Hyperliquid, the decentralized perpetual swap exchange (Perp DEX), announced today (13th) that it will officially launch the HIP-3 upgrade on mainnet tonight. This is the third proposal in the Hyperliquid Improvement Proposals (HIP) series and a major step in Hyperliquid's transformation from a single perpetual swap exchange to an open financial infrastructure layer.
The core feature of HIP-3 is that it allows any qualified developer (builder) to deploy their own perpetual contract market on HyperCore (Hyperliquid's core infrastructure) without centralized approval and permission.
HIP-3 Core Mechanism: Creating a Permissionless Financial Ecosystem
Officially stated , HIP-3 is designed with security, decentralization, and economic incentives at its core, and will achieve permissionless market deployment through the following mechanisms:
Staking and Security
Developers are required to stake 500,000 $HYPE tokens (originally planned to be 1 million, later reduced to lower the threshold) as collateral for a period of seven days. Validators can vote to penalize malicious behavior, ensuring the reliability of the market.
Bidding deployment process
One deployment slot becomes available every 31 hours and is allocated through a Dutch auction denominated in $HYPE. Developers can customize market parameters, including oracle, leverage limits, funding rates, and settlement logic.
Diversified market support
HIP-3 initially supports single DEX deployments and will expand to multi-market models in the future. Developers can choose any collateral asset (quote asset) that meets the validator criteria, including cryptocurrencies, stocks, commodities, and more.

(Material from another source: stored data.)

At the SevenNet-l3i5 (machine-learned potential) level, Al replacing Co (Al_Co) in scandium cobalt zinc germanide ScCo2ZnGe2 [P-3m1] (1 in every 12 substituted) shows a ΔE_sub of 1.05 eV.
At the HSE06 level, C substituting for N in Ti4SiN2 [Cmcm] (1 in 12) shows a ΔE_sub of 1.50 eV.
At the SevenNet-0 (machine-learned potential) level, P replacing S (P_S) (site 1 of 2) in Ag2HgSnS3Se [Cm] (1 in every 12 substituted) shows a ΔE_sub of 0.89 eV.
At the r²SCAN level, Pb substituting for Al in MoPd6Al [P4/mmm] (1 in 4) (remark: doubtful: it includes the strain energy of another functional's geometry) shows a ΔE_sub of 1.70 eV.
According to PBEsol, Ag substituting for Ti (6-fold site) in Ti2Ni [Fd-3m] (1 in 16) has a ΔE_sub of 1.14 eV.
According to PBEsol, Sn replacing Ge (Sn_Ge) in BaAu2GeTe4 [I222] (1 in every 4 substituted) has a ΔE_sub of -0.23 eV.
At the PBEsol level, Bi substituting for Mg in MgIn2SnAs4 [I-42m] (1 in 5) shows a ΔE_sub of 2.45 eV.
At the r²SCAN level, Ta substituting for Nb (next to 3 C) in Nb4Al2CN [P-3m1] (1 in 16) shows a ΔE_sub of 0.01 eV.
At the LDA level, C replacing N (C_N) in calcium nickel nitride CaNiN [P4_2/mmc] (1 in every 8 substituted) (remark: doubtful: it includes the strain energy of another functional's geometry) shows a ΔE_sub of 2.78 eV.
At the rVV10 level, Cl replacing S (Cl_S) (site 3 of 6) in TiSn3S6Te2 [P3m1] (1 in every 24 substituted) shows a ΔE_sub of -0.40 eV.
According to LDA, P replacing Se (P_Se) in Cu2HfS2Se [P-1] (1 in every 4 substituted) (remark: doubtful: it includes the strain energy of another functional's geometry) has a ΔE_sub of 0.87 eV.
According to r²SCAN, Ag replacing Mg (Ag_Mg) in scandium gallium magnesium oxide ScGaMgO4 [R3m] (1 in every 4 substituted) has a ΔE_sub of 6.90 eV.
According to SevenNet-l3i5 (machine-learned potential), F substituting for N in Ti2AlN [P63/mmc] (1 in 8) has a ΔE_sub of 0.70 eV.
At the r²SCAN level, Mo replacing Zr (Mo_Zr) in aluminum zirconium carbide Al4Zr2C5 [R-3m] (1 in every 6 substituted) shows a ΔE_sub of 2.43 eV.
At the MACE-MPA-0 (machine-learned potential) level, Mo replacing Mn (Mo_Mn) in Ta-Mn-Co compound TaMnCo2 [Fm-3m] (1 in every 8 substituted) shows a ΔE_sub of 1.14 eV.
At the GAM level, Cd replacing Al (Cd_Al) (14-fold site) in Ru-Pt-Al compound Ru2PtAl3 [Cmmm] (1 in every 12 substituted) (remark: doubtful: it includes the strain energy of another functional's geometry) shows a ΔE_sub of 2.86 eV.
According to mBEEF, Au replacing Pt (Au_Pt) (next to 4 Al, 4 Ni and 4 Pt) in Pt-Ni-Al compound Pt4Ni3Al2 [C2/m] (1 in every 16 substituted) (remark: doubtful: it includes the strain energy of another functional's geometry) has a ΔE_sub of 0.76 eV.
At the r²SCAN level, Sb substituting for Sn (next to 3 Ge and 1 Si) in SnGe4Si [Pm] (1 in 4) (remark: doubtful) shows a ΔE_sub of 0.61 eV.
According to LDA, Ge replacing C (Ge_C) in Ti4InSiC2 [P-6m2] (1 in every 8 substituted) (remark: doubtful: it includes the strain energy of another functional's geometry) has a ΔE_sub of 3.79 eV.
According to r²SCAN+SOC, Cl substituting for S (site 3 of 4) in PbSn3S4 [Pm] (1 in 16) (remark: doubtful: it includes the strain energy of another functional's geometry) has a ΔE_sub of -0.01 eV.
According to MACE-MPA-0 (machine-learned potential), As replacing Te (As_Te) (site 1 of 3) in a sheet of ordered WSe0.5Te1.5 (1 in every 18 substituted) has a ΔE_sub of 0.45 eV.
At the WC level, Rb substituting for Ba in BaAg3In4 [P4/mmm] (1 in 4) (remark: doubtful: it includes the strain energy of another functional's geometry) shows a ΔE_sub of 1.61 eV.
According to r²SCAN+rVV10, Ge substituting for S (2-fold site) in stibnite Sb2S3 [Pnma] (1 in 24) has a ΔE_sub of 1.77 eV.
At the PBEsol level, Cu replacing Au (Cu_Au) in Au-Zn-Ga compound Au2ZnGa2 [P6_3/mmc] (1 in every 12 substituted) shows a ΔE_sub of 0.58 eV.
At the r²SCAN level, Ni replacing Ir (Ni_Ir) (site 2 of 3) in Cr-Ir compound CrIr5 [P4/mmm] (1 in every 45 substituted) shows a ΔE_sub of 0.01 eV.
At the optPBE-vdW level, Rh replacing Co (Rh_Co) in Heusler MnCo2Sn (1 in every 16 substituted) (remark: doubtful: it includes the strain energy of another functional's geometry) shows a ΔE_sub of -0.47 eV.
According to r²SCAN, Br replacing Te (Br_Te) in NaCl-type GaTe (1 in every 27 substituted) has a ΔE_sub of -0.47 eV.
At the r²SCAN+D3(BJ)-ATM level, Br substituting for S in In2S2Te [I41md] (1 in 12) (remark: doubtful: it includes the strain energy of another functional's geometry) shows a ΔE_sub of 1.03 eV.
At the GAM level, Rh replacing Pt (Rh_Pt) in Pt-Cu-Al compound Pt2CuAl [P4/mmm] (1 in every 16 substituted) shows a ΔE_sub of 0.17 eV.
At the PBEsol+D3(BJ) level, N replacing O (N_O) in CdGeTeO6 [P312] (1 in every 18 substituted) (remark: doubtful: it includes the strain energy of another functional's geometry) shows a ΔE_sub of 4.50 eV.
According to LDA, Br replacing Se (Br_Se) (site 5 of 5) in ordered Sn0.5Ge0.5S0.125Se0.875 [Pm] (1 in every 14 substituted) (remark: doubtful: it includes the strain energy of another functional's geometry) has a ΔE_sub of -0.12 eV.
According to HSE06, Sn replacing Ca (Sn_Ca) (site 2 of 2) in calcium vanadium oxide Ca3V2O8 [C2/m] (1 in every 12 substituted) has a ΔE_sub of 4.81 eV.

Cost allocation and incentives
Deployers can collect up to 50% of transaction fees, with the Hyperliquid protocol retaining the remainder. Developers can also add custom fee tiers, such as liquidity rewards, to attract user participation.
$HYPE price briefly rises
Inspired by the upgrade news, HYPE's price surged after the official announcement, reaching a high of $42.5. However, at the time of writing, the price had temporarily fallen back to $41.6, a 13% increase in the past 24 hours.